9eB1 comments on Indifferent vs false-friendly AIs - Less Wrong Discussion
You are viewing a comment permalink. View the original post to see all comments and the full post content.
You are viewing a comment permalink. View the original post to see all comments and the full post content.
Comments (12)
Alternatively, suppose that there is a parliament of all IAIs vs. a parliament of all FFAIs. It could be that the false-friendly AIs, who are each protecting some aspect of humanity, end up doing an ok job. Not optimal, but the AI who wants humans to be safe and the AI that wants humans to have fun, and the AI that wants humans to spread across the galaxy all together could lead to something not awful. The IAI parliament on the other hand just leads to the humans getting turned into resources for whichever of them can most convenient make use of our matter.
Notice that adding IAIs to the FFAIs does nothing more (according to many ways of resolving disagreements) than reducing the share of resources humanity gets.
But counting on a parliament of FFAIs to be finely balanced to get FAI out of it, without solving FAI along the way... seems a tad optimistic.

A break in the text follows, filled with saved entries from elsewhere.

crystal, symmetry, system, experimental value, theory, remark, result
Cd4HgSe2Te3, Imm2, -, -, r²SCAN, -, volume per atom 32.7 Å³ per atom
Rh2Sn, Pnma, uniaxially strained by +2% along [010], unstrained Rh2Sn (Pnma): volume 15.94 Å³/atom (diffraction), r²SCAN, -, volume per atom 15.8 Å³ per atom
SnGe3Se4, Cm, -, -, r²SCAN+rVV10, doubtful: the gap is so narrow that the bands may be crossed or inverted, computed energy gap 0.05 eV
MgCdHg4O6, P3m1, -, -, GGA-PBEsol, -, enthalpy of formation -0.74 eV/atom
Ba2TiSnO6, P4/mmm, +1% uniaxial strain along [001], -, PET-MAD-S 1.6 (machine-learned potential), -, volume per atom 13.5 Å³ per atom
alpha-VSO5, P4/n, no spin, -, BLYP, doubtful: it includes the strain energy of another functional's geometry, ΔE with respect to the FM-initialized state 389.8 meV per V atom
Ti4NbN5, I4/mmm, cell parameters taken from Hf4NbN5, -, GGA-PBEsol, -, average distance from each atom to its closest neighbor 2.197 Å; mean distance d_avg of the 6 nearest atoms from the Ti site 2.233 Å
MoVC2, Pmma, "+1.5% biaxial strain parallel to (010), zero out-of-plane strain", -, vdW-DF-cx, -, computed energy gap 0.00 eV
Hf2TaTiO8, Pm, -, -, GGA-PBEsol, -, mean distance d_avg of the 7 nearest atoms from the Ta site 2.070 Å
AlGaCO, R3m, under an applied pressure of 10 GPa, -, r²SCAN, without LO-TO splitting, highest Γ-point phonon frequency 764 1/cm
CdZnSnO4, Pmma, -, -, GGA-PBE, -, average electron effective mass 0.14 m_e
MgMnSe2, Cm, (001)-plane biaxial strain: +1.5%, -, GGA-PBE, -, unit-cell parameter a 15.72 Å; length of lattice vector b 4.297 Å; cell parameter along the c axis 9.817 Å; mass density 3.693 g cm⁻³; average distance from each atom to its closest neighbor 2.570 Å; shortest Se–X distance (X in the first shell) 2.546 Å
Li2Sn, Fm-3m, -, -, r²SCAN, -, mass density 3.171 g cm⁻³; average distance from each atom to its closest neighbor 2.825 Å; unit-cell parameter a 6.524 Å; mean distance d_avg of the 4 nearest atoms from the Li site 2.825 Å
TaNbV2O10, P4, "uniaxial strain ∥ [001]: +2.4%, transverse dimensions constant", -, GGA-PBE, -, computed energy gap 1.70 eV
TiCo, Pm-3m, (001)-plane biaxial strain: +0.75%, -, r²SCAN, without LO-TO splitting, highest Γ-point phonon frequency 241 1/cm
GeSi15, Amm2, (010)-plane biaxial strain: +1%, -, CHGNet 0.3.0 (machine-learned potential), -, volume per atom 20.9 Å³ per atom
SnSi2, P-3m1, -, -, DFT-LDA, -, DOS within ~0.2 eV of E_F 0.227 states/eV per atom
SrMgNb2O6, P4/mmm, -, -, MACE-MPA-0 (machine-learned potential), -, lowest zone-centre optic mode frequency (negative when imaginary) -195.4 1/cm
PbSi6C, P1, -, -, PET-OMat-S (machine-learned potential), -, Voigt–Reuss–Hill shear modulus 46.56 GPa; Hill-averaged Young's modulus 118.3 GPa; isotropic Poisson ratio (VRH) 0.271; longitudinal wave velocity of the polycrystalline aggregate 5.929 km s⁻¹; aggregate shear-wave velocity V_S 3.325 km s⁻¹; Debye temperature from elastic constants 412.1 K
TiSi4C5, Imm2, -, -, r²SCAN, doubtful, hole effective mass (harmonic mean over directions) 0.867 m_e
L12 Fe3Ga, -, uniaxially strained by +1.5% along [001], unstrained Fe3Ga (Pm-3m): volume 12.67 Å³/atom (diffraction), PET-OMat-S (machine-learned potential), -, volume per atom 12.2 Å³ per atom
VNbMo2, P2/m, cell parameters taken from TaNbMo2, -, GGA-PBEsol, -, average distance from each atom to its closest neighbor 2.733 Å; mean distance d_avg of the 8 nearest atoms from the V site 2.760 Å
cubic Laves phase SrRh2, -, -, -, GGA-PBEsol, -, enthalpy of formation -0.20 eV/atom
InGaAlN3, Imm2, -, -, revTPSS, doubtful, average electron effective mass 0.27 m_e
{"compound": "Ba₄GaAs₄ (barium gallium arsenide)", "space_group": "P4₂/nmc", "method": "r2SCAN+rVV10", "shear modulus [GPa]": 17.7, "Young's modulus [GPa]": 46.4, "Poisson ratio": 0.31, "density [g/cm³]": 5.08, "hydrostatic bulk modulus [GPa]": 40.0, "universal anisotropy index": 0.68}
{"compound": "AgY₄SeS₂", "space_group": "P2/m", "method": "r2SCAN", "shear modulus [GPa]": 36.2, "Young's modulus [GPa]": 94.7, "Poisson ratio": 0.31, "density [g/cm³]": 5.47, "hydrostatic bulk modulus [GPa]": 81.7, "universal anisotropy index": 2.1}
{"compound": "Y3Cu2Zn4", "space_group": "C2/m", "method": "r2SCAN", "shear modulus [GPa]": 28.2, "Young's modulus [GPa]": 75.2, "Poisson ratio": 0.33, "density [g/cm³]": 6.24, "hydrostatic bulk modulus [GPa]": 68.7, "universal anisotropy index": 0.72}
{"compound": "Mg₂CoSi₂ (magnesium cobalt silicide)", "space_group": "C2/m", "method": "r2SCAN", "shear modulus [GPa]": 56.9, "Young's modulus [GPa]": 144, "Poisson ratio": 0.26, "density [g/cm³]": 3.50, "hydrostatic bulk modulus [GPa]": 100, "universal anisotropy index": 0.28}
{"compound": "Sc-Ir-Au compound Sc₅Ir₄Au", "space_group": "P4/mmm", "method": "r2SCAN", "shear modulus [GPa]": 72.9, "Young's modulus [GPa]": 190, "Poisson ratio": 0.30, "density [g/cm³]": 11.5, "hydrostatic bulk modulus [GPa]": 161, "universal anisotropy index": 0.05}
{"compound": "Ir-Cr-Ga compound Ir₂CrGa", "space_group": "I4/mmm", "method": "r2SCAN", "shear modulus [GPa]": 126, "Young's modulus [GPa]": 324, "Poisson ratio": 0.29, "density [g/cm³]": 15.3, "hydrostatic bulk modulus [GPa]": 253, "universal anisotropy index": 0.54}
{"compound": "YbZn₂P₂ (ytterbium zinc phosphide)", "space_group": "P-3m1", "method": "r2SCAN", "shear modulus [GPa]": 49.4, "Young's modulus [GPa]": 122, "Poisson ratio": 0.24, "density [g/cm³]": 6.59, "hydrostatic bulk modulus [GPa]": 78.1, "universal anisotropy index": 0.14}
{"compound": "Sc2FeRh9", "space_group": "P4/mmm", "method": "r2SCAN", "shear modulus [GPa]": 101, "Young's modulus [GPa]": 261, "Poisson ratio": 0.30, "density [g/cm³]": 10.3, "hydrostatic bulk modulus [GPa]": 216, "universal anisotropy index": 0.79}
{"compound": "MgCaB₂O₅", "space_group": "P2₁/c", "method": "r2SCAN", "shear modulus [GPa]": 60.9, "Young's modulus [GPa]": 155, "Poisson ratio": 0.27, "density [g/cm³]": 3.01, "hydrostatic bulk modulus [GPa]": 106, "universal anisotropy index": 0.59}
{"compound": "hexagonal gadolinium(III) hydroxide", "method": "r2SCAN", "shear modulus [GPa]": 31.3, "Young's modulus [GPa]": 83.0, "Poisson ratio": 0.32, "density [g/cm³]": 5.51, "hydrostatic bulk modulus [GPa]": 76.4, "universal anisotropy index": 0.33, "experiment": "density = 5.56 g/cm³"}
{"compound": "Ca₃SnSe₄ (calcium tin selenide)", "space_group": "Cmmm", "method": "r2SCAN+rVV10", "shear modulus [GPa]": 33.4, "Young's modulus [GPa]": 83.1, "Poisson ratio": 0.24, "density [g/cm³]": 4.37, "hydrostatic bulk modulus [GPa]": 54.0, "universal anisotropy index": 0.83}
{"compound": "PdIr₂F₉ (palladium iridium fluoride)", "space_group": "P321", "method": "r2SCAN", "shear modulus [GPa]": 23.5, "Young's modulus [GPa]": 58.1, "Poisson ratio": 0.24, "density [g/cm³]": 6.73, "hydrostatic bulk modulus [GPa]": 31.3, "universal anisotropy index": 5.3}
{"compound": "Sr3Al2Ge3", "space_group": "Cmcm", "method": "r2SCAN", "shear modulus [GPa]": 25.3, "Young's modulus [GPa]": 63.1, "Poisson ratio": 0.25, "density [g/cm³]": 4.30, "hydrostatic bulk modulus [GPa]": 40.3, "universal anisotropy index": 1.3}
{"compound": "Ge2SeS", "space_group": "R3m", "method": "r2SCAN+rVV10", "shear modulus [GPa]": 12.7, "Young's modulus [GPa]": 32.1, "Poisson ratio": 0.27, "density [g/cm³]": 4.27, "hydrostatic bulk modulus [GPa]": 13.7, "universal anisotropy index": 5.9}
{"compound": "Fe₃Cr₁₂S₂₀ (iron chromium sulfide)", "space_group": "P-1", "method": "r2SCAN", "shear modulus [GPa]": 48.3, "Young's modulus [GPa]": 120, "Poisson ratio": 0.25, "density [g/cm³]": 4.01, "hydrostatic bulk modulus [GPa]": 78.5, "universal anisotropy index": 0.29}
{"compound": "YMgRu", "space_group": "P-62m", "method": "r2SCAN", "shear modulus [GPa]": 38.0, "Young's modulus [GPa]": 99.5, "Poisson ratio": 0.31, "density [g/cm³]": 5.85, "hydrostatic bulk modulus [GPa]": 87.2, "universal anisotropy index": 0.57}
{"compound": "Ti-Co compound Ti₂Co", "space_group": "I4/mmm", "method": "r2SCAN", "shear modulus [GPa]": 78.6, "Young's modulus [GPa]": 198, "Poisson ratio": 0.26, "density [g/cm³]": 5.93, "hydrostatic bulk modulus [GPa]": 138, "universal anisotropy index": 0.15}
{"compound": "2H-NbS2", "space_group": "P63/mmc", "method": "r2SCAN+rVV10", "shear modulus [GPa]": 32.9, "Young's modulus [GPa]": 81.2, "Poisson ratio": 0.23, "density [g/cm³]": 4.45, "hydrostatic bulk modulus [GPa]": 36.5, "universal anisotropy index": 4.6, "experiment": "density = 4.41 g/cm³ (hexagonal); NbS2 (3-layer polytype, R3m): bulk modulus = 57 GPa (powder X-ray diffraction in a diamond anvil cell to 14 GPa)"}
{"compound": "BaMnAgP (barium manganese silver phosphide)", "space_group": "P4/nmm", "method": "r2SCAN", "shear modulus [GPa]": 23.6, "Young's modulus [GPa]": 60.2, "Poisson ratio": 0.28, "density [g/cm³]": 5.75, "hydrostatic bulk modulus [GPa]": 44.9, "universal anisotropy index": 0.82}
{"compound": "Ag-Ga-Sn compound AgGaSn₃", "space_group": "C2/m", "method": "r2SCAN", "shear modulus [GPa]": 8.2, "Young's modulus [GPa]": 23.4, "Poisson ratio": 0.42, "density [g/cm³]": 6.92, "hydrostatic bulk modulus [GPa]": 47.7, "universal anisotropy index": 3.3}
{"compound": "AuZr₄GeC₂", "space_group": "P-6m2", "method": "r2SCAN", "shear modulus [GPa]": 68.4, "Young's modulus [GPa]": 179, "Poisson ratio": 0.31, "density [g/cm³]": 8.14, "hydrostatic bulk modulus [GPa]": 153, "universal anisotropy index": 0.10}
{"compound": "Bi₂MnInO₆ (bismuth manganese indium oxide)", "space_group": "P1", "method": "r2SCAN+U", "shear modulus [GPa]": 45.4, "Young's modulus [GPa]": 117, "Poisson ratio": 0.29, "density [g/cm³]": 8.32, "hydrostatic bulk modulus [GPa]": 82.2, "universal anisotropy index": 0.83}
{"compound": "Ca₂Rh₃IrSi₄ (calcium rhodium iridium silicide)", "space_group": "P-4m2", "method": "r2SCAN", "shear modulus [GPa]": 48.5, "Young's modulus [GPa]": 131, "Poisson ratio": 0.35, "density [g/cm³]": 6.92, "hydrostatic bulk modulus [GPa]": 146, "universal anisotropy index": 0.24}
{"compound": "Mg₂RhP (magnesium rhodium phosphide)", "space_group": "Amm2", "method": "r2SCAN", "shear modulus [GPa]": 27.1, "Young's modulus [GPa]": 73.4, "Poisson ratio": 0.35, "density [g/cm³]": 4.45, "hydrostatic bulk modulus [GPa]": 81.7, "universal anisotropy index": 2.1}
{"compound": "C11H11ClN2O3", "space_group": "P-1", "method": "r2SCAN+rVV10", "shear modulus [GPa]": 4.6, "Young's modulus [GPa]": 12.6, "Poisson ratio": 0.36, "density [g/cm³]": 1.60, "hydrostatic bulk modulus [GPa]": 13.5, "universal anisotropy index": 7.6}
{"compound": "Ca-Mn-Ni compound Ca₃MnNi₈", "space_group": "R3m", "method": "r2SCAN", "shear modulus [GPa]": 47.4, "Young's modulus [GPa]": 125, "Poisson ratio": 0.32, "density [g/cm³]": 6.24, "hydrostatic bulk modulus [GPa]": 112, "universal anisotropy index": 0.14}
{"compound": "Rb₂CdCr₂O₈·2H₂O", "space_group": "P-1", "method": "r2SCAN", "shear modulus [GPa]": 12.6, "Young's modulus [GPa]": 33.6, "Poisson ratio": 0.33, "density [g/cm³]": 3.48, "hydrostatic bulk modulus [GPa]": 30.7, "universal anisotropy index": 1.7}
{"compound": "YPdCuGe2", "space_group": "I-4m2", "method": "r2SCAN", "shear modulus [GPa]": 48.8, "Young's modulus [GPa]": 129, "Poisson ratio": 0.32, "density [g/cm³]": 7.69, "hydrostatic bulk modulus [GPa]": 117, "universal anisotropy index": 0.21}
{"compound": "Mg-In-Bi compound Mg₆InBi", "space_group": "P4/mmm", "method": "r2SCAN", "shear modulus [GPa]": 21.6, "Young's modulus [GPa]": 55.7, "Poisson ratio": 0.29, "density [g/cm³]": 4.24, "hydrostatic bulk modulus [GPa]": 44.2, "universal anisotropy index": 0.04}
{"compound": "Mn₂ZrO₆ (manganese zirconium oxide)", "space_group": "C2/m", "method": "r2SCAN+U", "shear modulus [GPa]": 97.9, "Young's modulus [GPa]": 252, "Poisson ratio": 0.29, "density [g/cm³]": 5.04, "hydrostatic bulk modulus [GPa]": 195, "universal anisotropy index": 1.1}
{"compound": "LiHoSe₂ (lithium holmium selenide)", "space_group": "R-3m", "method": "r2SCAN", "shear modulus [GPa]": 28.0, "Young's modulus [GPa]": 69.6, "Poisson ratio": 0.24, "density [g/cm³]": 5.99, "hydrostatic bulk modulus [GPa]": 44.3, "universal anisotropy index": 0.62}
{"compound": "LiAc₃Cr₂O₉ (lithium actinium chromium oxide)", "space_group": "C2", "method": "r2SCAN+U", "shear modulus [GPa]": 94.5, "Young's modulus [GPa]": 237, "Poisson ratio": 0.25, "density [g/cm³]": 8.62, "hydrostatic bulk modulus [GPa]": 161, "universal anisotropy index": 0.09}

You're thinking of "this FFAI values human safety, this one values human freedom, they will compromise on safety AND freedom". I'm thinking they will compromise on some lobotomy-bunker version of safety while running some tiny part of the brains to make certain repeated choices that technically count as "freedom" according to the freedom-FFAI's utility.
I'm just brainstorming in the same vein as these posts, of course, so consider the epistemic status of these comments to be extremely uncertain. But, in the limit, if you have a large number of AIs (thousands, or millions, or billions) who each optimize for some aspect that humans care about, maybe the outcome wouldn't be terrible, although perhaps not as good as one truly friendly AI. The continuity of experience AI could compromise with the safety AI and freedom AI and "I'm a whole brain experiencing things" AI and the "no tricksies" AI to make something not terrible.
Of course, people don't care about so many aspects with equal weights, so if they all got equal weight, maybe the most likely failure mode is that something people only care about a tiny amount (e.g. not stepping on cracks in the sidewalk) gets equal weight with something people care about a lot (e.g. experiencing genuine love for another human) and everything gets pretty crappy. On the other hand, maybe there are many things that can be simultaneously satisfied, so you end up living in a world with no sidewalk-cracks and where you are immediately matched with plausible loves of your life, and while it may not be optimal, it may still be better than what we've got going on now.
I'll think about it. I don't think it will work, but there might be an insight there we can use.